A few weeks ago, the Titans were sitting at 3-1, which included a thoroughly convincing win over the Ravens, with their lone blemish an opening week loss to the Jaguars. Hasselbeck looked to be having a resurgent season, and all discussion of a lost season were put in the back burner and they were viewed as possible real contenders with the Colts deposed, and the lone real threat being the Texans. Two weeks later, after consecutive blowout losses to the Steelers and Texans respectively, the Titans have fallen back to 3-3.

So what, pray tell, happened, and who are the real Titans? Unfortunately for Titans’ fans everywhere, the team is much closer to the last losses than that beginning. Let us first dispense with the offense. Hasselbeck has done from resurgent quarterback to being shut down. Some will point to injuries to players like Kenny Britt being the cause. But in reality, while that did not help, it was inevitable.

Hasselbeck’s early season success predicated on two things. First, easy transition to having being exposed and familiar with Chris Palmer’s system already. Second, and what was really overlooked, was that Palmer adapted for the learning curve by essentially simplifying passing situations. He created schemes and progressions that literally only covered a third of the field. This enabled the veteran Hasselbeck to quickly transition to a new offense.

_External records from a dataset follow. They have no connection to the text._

Calculated properties

potassium hexachlorocadmate (K4CdCl6) (R-3c), (10-11) surface plane, terminated by Cl over 2 K, from the bulk band edges
functional: HSE
IP: 6.80 eV

Ag2PdSnF8 (P-1), (100) surface, ending in Ag over F, from the bulk band edges
functional: r²SCAN
IP: 6.71 eV

AlLiO6Si2 (C2/c), (1 1 -1) surface plane, terminated by Li over O, from the bulk band edges
functional: HSE
IP: 8.94 eV

rock salt calcium selenide (Fm-3m), (2 1 0) surface plane, terminated by CaSe over CaSe, from the bulk band edges
functional: HSE
IP: 5.26 eV

BaF6Mg2 (P4/mmm), (1 1 2) surface plane, terminated by Mg over 2 F, from the bulk band edges
functional: r²SCAN
IP: 8.52 eV

Gd3NbO7 (Cmcm), (0 1 1) surface plane, terminated by O over 2 O, from the bulk band edges
functional: HSE
IP: 6.99 eV

CsCu5Se3 (Pmma), (1 0 1) surface plane, terminated by Cu over Se, from the bulk band edges
functional: HSE
IP: 4.17 eV

As4GeSe7 (P-3m1), (10-12) surface plane, terminated by Se over AsSe, from the bulk band edges
functional: HSE
IP: 5.10 eV

CoF6Sr2 (P2_1/c), (0 0 1) surface plane, terminated by F over Co, from the bulk band edges
functional: r²SCAN+U
IP: 6.82 eV

manganese metasilicate (MnSiO3) (Pbcn), (0 0 1) surface plane, terminated by O over SiO, from the bulk band edges
functional: HSE
IP: 6.99 eV

Ba3CaO9Ru2 (P-3m1), (01-11) surface plane, terminated by Ba (out of Ba3O) over O, from the bulk band edges
functional: r²SCAN
IP: 3.48 eV

HoHSe (P-6m2), (11-22) surface, ending in half a plane of HoHSe over HoHSe, from the bulk band edges
functional: HSE
remark: 4f levels left out
IP: 4.72 eV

We ran r²SCAN on Na$_{3}$PbF$_{7}$ (space group Cm) and found that its electron density of states mass is 0.89 m_e, its effective density of conduction states at 300 K is 2.1e+19 per cm³, its distance to the next conduction band is 4.89 eV, its hole mass is 4.6 m_e, its hole density of states mass is 6.0 m_e and its effective density of valence states at 300 K is 3.7e+20 per cm³.
When Y$_{6}$CuZn$_{5}$ (space group Cmmm) is calculated with r²SCAN, the nearest neighbours (Y–Cu) is 3.04 Å and the nearest neighbours (Y–Zn) is 3.05 Å.
We ran r²SCAN on Ti$_{6}$IrSb (space group Pm$\bar{3}$) and found that its log moment slope with log volume is 15.0 and its hydrostatic bulk modulus is 145 GPa.
When MgFeV(P$_{2}$O$_{7}$)$_{2}$ (space group P1) is calculated with r2SCAN+U, the mean Bader basin volume (Mg) is 5.1 Å³, the mean Bader basin volume (Fe) is 8.7 Å³, the mean Bader basin volume (V) is 8.0 Å³, the mean Bader basin volume (P) is 2.8 Å³ and the mean Bader basin volume (O) is 15.7 Å³.
We ran r²SCAN on Sc6PSe2S3 (space group C2/m) and found that its width of hyperbolic range is 0.00 eV and its mean interband ε2 from 800 to 2500 nm is 28.
When ZrCoNiGa (space group F$\bar{4}$3m) is calculated with r²SCAN, the net moment is 0.50 μB/atom.
When Zr$_{3}$O (space group P6$_{3}$22) is calculated with r²SCAN, the colour CIELAB (L*) is 78, the colour CIELAB (a*) is -3, the colour CIELAB (b*) is 0.00 and the colour CIELAB (C*) is 3.
When Nd4MgIr (space group F-43m) is calculated with r²SCAN, the states at the Fermi level per eV per atom of its element (Nd 5d) is 0.86 and the states at the Fermi level per eV per atom of its element (Ir 5d) is 0.18.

W2Co3Ni3 (R32) by r²SCAN -> lattice constant a 6.701 Å, lattice parameter c 7.187 Å, theoretical density 12.85 g/cm^3, mean NN distance 2.346 Å, shortest center-to-vertex distance in the Co coordination polyhedron 2.295 Å, largest Co–ligand distance in the first coordination shell 2.538 Å
C3H12BN (R3m), at 3 GPa by DD-RSH-CAM -> calculated E_g^dir 10.49 eV
NbW4Mo5 (P4/mmm) by MACE-MPA-0 (machine-learned potential) -> C44 104.9 GPa, Poisson's ratio (Hill) 0.325, longitudinal wave velocity of the polycrystalline aggregate 6.069 km/s, S-wave velocity of the polycrystalline material 3.087 km/s, Debye characteristic temperature from elastic data 408.2 K
TiVWCo9 (R3m, No. 160), -3.6% equibiaxial strain in (11-20) by GGA-PBEsol -> density of states within about 0.4 eV of the Fermi energy 1.077 states/eV per atom, E_strain 49.36 meV/atom, avg. in-plane stress (+ = tension) -20.53 GPa
RbPbRhF6 (F-43m, No. 216) by GGA-PBEsol -> enthalpy of formation -2.11 eV per atom
Zr2Pd2InBi (I-42d, No. 122) by r²SCAN -> Debye characteristic temperature from elastic data 286.9 K
ErAgSi (P-62m, No. 189) by GGA-PBEsol -> theoretical density 8.735 g/cm^3, mean NN distance 2.746 Å, lattice constant a 6.915 Å, lattice parameter c 4.176 Å, mean bond length between the Si site and its 9 nearest neighbours 2.820 Å
WMn2Ge (P4/mmm), +0.75% biaxial strain in the (001) plane by SevenNet-0 (machine-learned potential) (remark: doubtful: it relaxed to a cell whose proportions differ from the given one's by over 8%) -> atomic volume 13.3 Å3/atom
SrP (Fm-3m) by GGA-PBEsol -> atomic volume 28.6 Å3/atom; vs experimental value: SrP (P-62m): volume 28.14 Å³/atom (diffraction)
Pd6AlPb (Amm2) by HSE06 -> density of states within about 0.4 eV of the Fermi energy 0.453 states/eV per atom
ZrTl2Ga (I4/mmm, No. 139) by HSE06 -> enthalpy of formation -0.10 eV per atom
Ga2AlBN4 (P-6m2) by GGA-PBEsol -> hole effective mass m_h* harmonically averaged over directions 0.479 mₑ
MgIn2HfO6 (R-3, No. 148), -1% uniaxial strain parallel to [1-100] by r²SCAN (remark: doubtful) -> hole effective mass m_h* harmonically averaged over directions 1.639 mₑ
ScBi3Sb2Te9 (P3m1) by rev-vdW-DF2 -> enthalpy of formation -0.35 eV per atom
Nb3Ir3Ge2Si (P-62m) by r²SCAN -> lattice constant a 6.467 Å, lattice parameter c 3.811 Å, theoretical density 12.38 g/cm^3, mean NN distance 2.539 Å
TaNbN (Cm, No. 8), +0.75% equibiaxial strain in (001) by r²SCAN -> density of states within about 0.2 eV of the Fermi energy 0.343 states/eV per atom, avg. in-plane stress (+ = tension) 3.589 GPa
MgHf2B6 (P6/mmm) by PET-OMat-S (machine-learned potential) -> atomic volume 9.9 Å3/atom
Co9ZnGa2 (P4/mmm), at 8 GPa by r²SCAN -> density of states within about 0.4 eV of the Fermi energy 0.925 states/eV per atom, spin polarization ratio near the Fermi energy -74.07 %, maximum local spin moment 1.739 Bohr magnetons
K2Sb2SSe3 (P1, No. 1), 4 GPa by HSE06 -> calculated band gap E_g 1.51 eV
La3Si2 (P4/mbm, No. 127) by PET-OMat-S (machine-learned potential) -> enthalpy of formation -0.63 eV per atom
simple hexagonal Si, starting from the Cmcm structure by HSE06 -> atomic volume 14.7 Å3/atom; vs experimental value: Si (Fd-3m): volume 20.02 Å³/atom (diffraction)
post-perovskite MgGeO3, +2% equibiaxial strain in (100) by HSE06 -> threshold energy for strong absorption (10 per micrometer) 5.821 eV, optical reflectivity at a wavelength of 589 nm 9.003 %, optical constant n at 589 nm 1.857, extinction coefficient k at 589 nm 0.000, optical constant n at 193 nm 2.075, extinction coefficient k at 193 nm 0.222; vs experimental value: unstrained MgGeO3 (phase not stated): refractive index 1.741 (at 589 nm, least principal value)
Ca2MgWO6 (P21/c) by SevenNet-l3i5 (machine-learned potential) -> atomic volume 12.1 Å3/atom; vs experimental value: volume 11.60 Å³/atom (293 K, diffraction)
MoWCoNi2Si4 (C2) by r²SCAN -> density of states within about 0.4 eV of the Fermi energy 0.454 states/eV per atom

First-principles data

When Lu17Al15O48 (R-3, No. 148) is calculated with DFT-HSE06, the calculated E_g is 6.01 eV. We ran r2SCAN+U on Na2CoF6 (P21/c) (remark: the magnetic order is undecided) and found that its magnetic moment per atom is 0.11 μB per atom.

DFT results

trigonal Ta$_2$Sr$_4$O$_9$ (P-3c1, #165)
functional: r2SCAN shifted to the HSE06 gap
refractive index in the long-wavelength limit: 1.88
high-frequency relative permittivity: 3.54
refractive index at 589 nm: 1.91
long-wavelength Δn: 0.052
optical anisotropy Δn (589 nm): 0.055
Abbe's number: 42

orthorhombic cobalt hydroxyarsenate (Co$_2$(AsO$_4$)(OH)) (Pnnm, #58)
functional: r2SCAN+U shifted to the HSE06 gap
refractive index in the long-wavelength limit: 1.77
high-frequency relative permittivity: 3.13
refractive index at 589 nm: 1.80
long-wavelength Δn: 0.015
optical anisotropy Δn (589 nm): 0.017
Abbe's number: 35

triclinic C$_{15}$H$_{14}$N$_2$O (P-1, #2)
functional: r2SCAN+rVV10 shifted to the HSE06 gap
refractive index in the long-wavelength limit: 1.77
high-frequency relative permittivity: 3.14
refractive index at 589 nm: 1.81
long-wavelength Δn: 0.241
optical anisotropy Δn (589 nm): 0.265
Abbe's number: 27

tetragonal TlRbIBr (P4/mmm, #123)
functional: r2SCAN+rVV10 shifted to the HSE06 gap
refractive index in the long-wavelength limit: 1.95
high-frequency relative permittivity: 3.81
refractive index at 589 nm: 2.04
long-wavelength Δn: 0.133
optical anisotropy Δn (589 nm): 0.173
Abbe's number: 14

monoclinic NpTl$_3$Cs$_2$O$_6$ (C2/m, #12)
functional: r2SCAN shifted to the HSE06 gap
refractive index in the long-wavelength limit: 2.09
high-frequency relative permittivity: 4.38
refractive index at 589 nm: 2.18
long-wavelength Δn: 0.096
optical anisotropy Δn (589 nm): 0.104
optical absorption edge at 1 μm⁻¹ (direct transitions only): 3.27 eV

C6H4CdN4S2 (P21/m)
functional: r2SCAN+rVV10 shifted to the HSE06 gap
refractive index in the long-wavelength limit: 1.87
high-frequency relative permittivity: 3.50
refractive index at 589 nm: 1.93
long-wavelength Δn: 0.486
optical anisotropy Δn (589 nm): 0.525
Abbe's number: 21

rhombohedral TcSc$_3$Li$_3$O$_8$ (R-3m, #166)
functional: r2SCAN shifted to the HSE06 gap
refractive index in the long-wavelength limit: 1.99
high-frequency relative permittivity: 3.94
refractive index at 589 nm: 2.03
long-wavelength Δn: 0.172
optical anisotropy Δn (589 nm): 0.192
Abbe's number: 30

orthorhombic GaCsH$_2$ (Pnma, #62)
functional: r2SCAN shifted to the HSE06 gap
refractive index in the long-wavelength limit: 2.20
high-frequency relative permittivity: 4.85
refractive index at 589 nm: 3.08
long-wavelength Δn: 0.639
optical anisotropy Δn (589 nm): 2.462
optical absorption edge at 1 μm⁻¹ (direct transitions only): 1.95 eV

Computed values

Within HSE06, on the structure from r²SCAN+rVV10, of the electrons alone, at long wavelengths, γ-Na2BeF4 [Pnma] is found to have a n<sub>HSE06</sub> of 1.311 and a birefringence Δn calculated with HSE06 of 0.006.
Rb<sub>3</sub>TaO<sub>4</sub> (rubidium tantalum oxide) [I-42m] was studied in HSE06, on the structure from r²SCAN, of the electrons alone, at long wavelengths, where its n<sub>HSE06</sub> equals 1.575 and its birefringence Δn calculated with HSE06 equals 0.004.
CaGeTe2 [R-3m] was studied in HSE06, on the structure from r²SCAN, of the electrons alone, at long wavelengths, where its n<sub>HSE06</sub> equals 3.374 and its birefringence Δn calculated with HSE06 equals 0.451.
Li<sub>2</sub>HfF<sub>6</sub> (lithium hafnium fluoride) [P-31m] was studied in HSE06, on the structure from r²SCAN, of the electrons alone, at long wavelengths, where its n<sub>HSE06</sub> equals 1.471 and its birefringence Δn calculated with HSE06 equals 0.006.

Computed values

1. Al3B8 (Fmmm): DFT (r2SCAN) total magnetic moment per atom 0.0 μB per atom
2. NiCuSi (P63/mmc): DFT (r2SCAN) total magnetic moment per atom 0.0 μB per atom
When the lithium manganese chromium oxide Li₅Mn₃Cr₂O₁₀ [#2] is calculated with r²SCAN+U, the calculated bandgap energy is 1.41 eV.
We ran r²SCAN on intermetallic Yb₂Pd₃Ga₉ [#15] and found that its interband part of Im ε(ω) at a photon energy of 3 eV is 16 and its interband part of Im ε(ω) at a photon energy of 5 eV is 8.0.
Within HSE12s, the tetragonal CsTcO4(100) surface (thickness t = 9.0 Å) is found to have an electron affinity of 3.90 eV.

Within r²SCAN+SOC, a Cu-for-Pb substitution (CuPb) (site 3 of 3) in Pb3Sn2S4Se (#5) (1 of 15 replaced) (remark: doubtful: it includes the strain energy of another functional's geometry) is found to have a substitution energy of 0.98 eV.

the TaNiP(010) surface (#62) (thickness t = 7.1 Å) was studied in DFT (r2SCAN), where its surface energy equals 2.30 J/m2.

Within hybrid DFT (HSE06), PbSi5Ge6 (#156) is found to have a density of states within about 0.4 eV of the Fermi level of 0.126 states/eV per atom.

K2SrSnBr6 (R3) was studied in PBEsol+D3(BJ) (remark: doubtful: it includes the strain energy of another functional's geometry), where its formation energy equals -1.90 eV/atom.

Within TASK, a sheet of SnPtS2Se2 (#8) (number of layers: 2) is found to have a calculated band gap of 0.95 eV.

A Sr-for-La substitution (SrLa) in Ca3LaPd4 (#123) (1 of 4 replaced) was studied in r²SCAN+SOC, where its density of states within about 0.4 eV of the Fermi level equals 0.328 states/eV per atom.

Within r²SCAN+rVV10, the Zr2NbCN2(110) surface (#139) (thickness t = 9.0 Å) is found to have a surface energy of 1.91 J/m2.

AlPSiS (P3m1) was studied in r²SCAN+D3(BJ)-ATM, where its hole mass (harmonic mean over directions) equals 0.577 m_e.

A (010) film of NiAgSe3 (film thickness ~12 Å, plane indexed on the ordered lattice, Te replacing the outermost Se atoms) was studied in DFT (r2SCAN), where its work function equals 4.95 eV.

Rb3ErP2O8 (#164) was studied in SevenNet-0 (machine-learned potential), where its formation energy equals -2.62 eV/atom.

Within hybrid DFT (HSE06), a Nb-for-Ge substitution (NbGe) in kesterite Cu2ZnGeS4 (1 of 4 replaced) is found to have a calculated gap between filled and empty levels of 0.821 eV, a net spin moment of the cell of 1 μB and a largest spin moment on one atom of 0.740 μB.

Calculated properties

Within HSE06, RbKPdBr₄ in Pmmm (+3.38% shear, axes [001] and [100]) is found to have a theoretical smallest direct gap of 2.638 eV.

Within LDA, Mg2AsP3 in C2 is found to have a formation energy of -0.34 eV per atom.

Within r2SCAN, β-Si3N4 in P63/m (+0.5% biaxial strain in the (0001) plane) is found to have a volume of 10.5 Å³ per atom. Experiment gives unstrained Si3N4 (P63/m) a volume of 10.40 Å³/atom (295 K, diffraction).

Within optPBE-vdW, Y₆P₃TeS₂ in C2/m is found to have a theoretical band gap of 0.00 eV.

Simulation summary

DFT (PBEsol) run on TiNbVW in F-43m, under 1.5 GPa pressure finished: frequency of the lowest Γ-point optical mode (negative values denote imaginary frequencies) = 169.3 cm-1
SevenNet-0 (machine-learned potential) run on Cs3AgTe in P63/m, -0.5% uniaxial deformation along [0001] finished: frequency of the lowest Γ-point optical mode (negative values denote imaginary frequencies) = 17.22 cm-1
HSE06 hybrid DFT run on La3YO in Pm-3m finished: frequency of the lowest Γ-point optical mode (negative values denote imaginary frequencies) = 95.19 cm-1
r2SCAN meta-GGA run on half-Heusler GdPdSb finished: frequency of the lowest Γ-point optical mode (negative values denote imaginary frequencies) = 135.2 cm-1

First-principles data

Formula & Space group & Theory & Result \\
\hline
Hf5S4 & I4/m & PET-OMat-S (machine-learned potential) & elastic constant C44 66.02 GPa; Poisson's ratio (Hill average) 0.271; longitudinal speed of sound in a polycrystal 4.254 km/s; transverse speed of sound in a polycrystal 2.383 km/s; elastic Debye temperature 293.8 K \\
CaFr$_4$P$_2$ & R$\bar{3}$m & PET-MAD-S 1.6 (machine-learned potential) & volume 50.1 Å³/atom \\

First-principles data

GGA-PBEsol run on NiTiCl6 (R3), sheet, 2 layers finished: magnetization M = 0.25 Bohr magnetons per atom
DFT-LDA run on Ta2PdS6 (C2/m) (remark: doubtful: it includes the strain energy of another functional's geometry) finished: ΔHf = -1.10 eV/atom
GGA-PBEsol run on fluorite CaF₂, O substitutional on F (O_F), 1 in 16 finished: net spin magnetisation per cell = 1 μB
HSE run on SnZrS₄ (P2/m, no. 10), free-standing 2D crystal, 2 layers finished: calculated bandgap = 1.03 eV
rev-vdW-DF2 run on Fe2SSe (P4mm), sheet, 3 layers (remark: doubtful) finished: average nearest-neighbor distance = 2.194 Å, vertical height h between the lowest and highest atoms = 13.05 Å, mean interlayer d-spacing = 5.220 Å
PET-OMAD-S (machine-learned potential) run on Hf3C2N (Immm) finished: mean atomic volume = 12.0 A^3/atom
GGA-PBEsol run on InCuO₂ (P3m1, no. 156), (11-20) facet, 5.2 Å film finished: work function φ = 4.71 eV
GGA-PBEsol run on Sc2YN3 (P-3m1), neutral Sc-on-Y antisite, 24-atom cell finished: N(E) within ~0.4 eV of EF = 0.040 states/eV per atom
DFT-LDA run on Al₅W (P6₃22, no. 182), (10-10) facet, 12.8 Å film finished: work function φ = 4.31 eV
GGA-PBEsol run on C15 Ir₂Sc, Gd substitutional on Sc (Gd_Sc), 1 in 8 finished: N(E) within ~0.4 eV of EF = 0.768 states/eV per atom, spin polarisation near the Fermi level = -0.42 %, net spin magnetisation per cell = 7.029 μB, maximum local spin moment = 6.782 μB
PET-OMAD-S (machine-learned potential) run on SnCdCu₂TeS₃ (Cm, no. 8) finished: enthalpy of mixing ΔH_mix from the I-42m end members Cu₂CdSnTe₄ and Cu₂CdSnS₄ = 19.44 meV atom⁻¹
SevenNet-l3i5 (machine-learned potential) run on ScCd3 (P63/mmc) finished: mean atomic volume = 21.8 A^3/atom [lab value: volume 21.05 Å³/atom (diffraction)]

{"formula": "PdAuBi3", "sg": "No. 6", "xc": "r²SCAN+rVV10", "density [g/cm³]": 12.15, "energy above competing phases [meV/atom]": 44, "cohesive energy [eV/atom]": 3.28, "states at Fermi level [per eV per atom]": 0.42}
{"formula": "Sb4Se3S3", "sg": "No. 11", "case": "(103) facet", "xc": "r²SCAN+rVV10", "surface energy [J/m²]": 0.26}
{"formula": "CsIr2B2", "sg": "No. 139", "case": "(101) facet", "xc": "r²SCAN+rVV10", "surface energy [J/m²]": 0.32}
{"formula": "TiTaFe4Al2H", "sg": "No. 47", "xc": "r2SCAN", "energy of formation [eV per atom]": -0.24}
{"formula": "CoNi3GaGe3", "sg": "Pmn21", "xc": "r2SCAN", "density [g/cm³]": 8.25, "energy above competing phases [meV/atom]": 40, "cohesive energy [eV/atom]": 4.36, "states at Fermi level [per eV per atom]": 0.26}
{"formula": "Al15Sn8O28(PO4)", "sg": "No. 1", "xc": "r²SCANh", "energy of formation [eV per atom]": -2.59}
{"formula": "La3Sc2Ga3O12", "sg": "Ia-3d", "xc": "r2SCAN", "bulk modulus [GPa]": 152}
{"formula": "MgO (magnesium oxide)", "case": "(100) facet, against: Si", "xc": "HSE06, as a correction to r²SCAN+rVV10", "ionisation energy by HSE06 [eV]": 6.09, "electron affinity by HSE06 [eV]": -0.59, "measured": "ionisation energy = 6.7 eV (rock-salt, (100) face); MgO (Fm-3m): electron affinity = 1 eV"}
{"formula": "Ti9O2N8", "sg": "No. 12", "xc": "r2SCAN", "energy of formation [eV per atom]": -2.13}
{"formula": "ScRhZrRuTe2", "sg": "R3m", "xc": "r2SCAN", "net moment [μB per atom]": 0.00}
{"formula": "LiMg14Ni4TcO20", "sg": "No. 10", "xc": "r²SCAN+U", "density [g/cm³]": 4.48, "energy above competing phases [meV/atom]": 30}
{"formula": "ScTi2N2", "sg": "No. 71", "case": "(103) facet", "xc": "r2SCAN", "surface energy [J/m²]": 1.60}
{"formula": "Cs2Pb2O3", "sg": "Pnma", "xc": "DD-RSH-CAM", "theoretical band gap by DD-RSH-CAM [eV]": 4.61}
{"formula": "Ni8CrNb15O48", "sg": "No. 1", "xc": "r²SCANh", "theoretical band gap with spin-orbit coupling [eV]": 1.99, "density [g/cm³]": 5.64, "energy above competing phases [meV/atom]": 13}
{"formula": "CaMg9Si10As20", "sg": "No. 82", "xc": "HSE06", "theoretical band gap [eV]": 1.80}
{"formula": "KCu2TaS4", "sg": "No. 40", "xc": "r2SCAN", "shear modulus [GPa]": 11, "Young's modulus [GPa]": 28}
{"formula": "K2InNbO5", "sg": "No. 46", "xc": "r2SCAN", "energy of formation [eV per atom]": -2.23}
{"formula": "Al2SnO4", "sg": "No. 8", "xc": "r2SCAN", "net moment [μB per atom]": 0.00}
{"formula": "CaGeN2", "sg": "No. 122", "xc": "HSE06", "theoretical band gap [eV]": 4.03}
{"formula": "Cs5Ba4Nb4O16", "sg": "No. 65", "xc": "r²SCAN+rVV10", "net moment [μB per atom]": 0.00}
{"formula": "Zr6ON2", "sg": "No. 58", "xc": "r2SCAN", "density [g/cm³]": 6.77, "energy above competing phases [meV/atom]": 35, "cohesive energy [eV/atom]": 6.72, "states at Fermi level [per eV per atom]": 0.70}
{"formula": "Ti4Au2C3", "sg": "P-3m1", "xc": "r2SCAN", "theoretical band gap [eV]": 0.00}
{"formula": "AgNiVO4", "sg": "P4122", "xc": "HSE06", "theoretical least direct gap [eV]": 2.87, "theoretical band gap with spin-orbit coupling [eV]": 2.72}
{"formula": "Sr3Ga2O5Cl2", "sg": "No. 139", "xc": "HSE06", "volume [Å³ per atom]": 15.6, "measured": "Sr3Ga2O5Cl2 (P21): volume = 18.25 Å³/atom (diffraction)"}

This would not last. Defenses learn. And they were starting to pick it up already, as they were looking for keys on which third of the field was being leveraged, and shutting that down. The injury to Britt made this worse. Prior to his injury, the Titans would equally key off Nate Washington or Britt. With Britt’s injury, in essence, the defense could simply key off Washington. Rolling coverage eliminated the quick drops and reads. Coupled with the defused offensive line and run attack, and the Titans’ offense was out of fuel.

The defense has not changed. They are a marauding defense, given to big plays both positive and negative. But they are predicated on size and speed. With an inept offense sputtering, the defense is apt to tire, unable to recoup between series.

The answer? Unfortunately, it is not as simple as to say, change the schemes. They do not have the personnel, talent-wise, to adjust quickly. They were winning early on by out-scheming and leveraging the talent pool to the maximum. That was about as good as they could possibly play. Might they make adjustments to bring them back closer to the fold? Yes. But it is not sustainable, as they simply have a gap in the talent pool.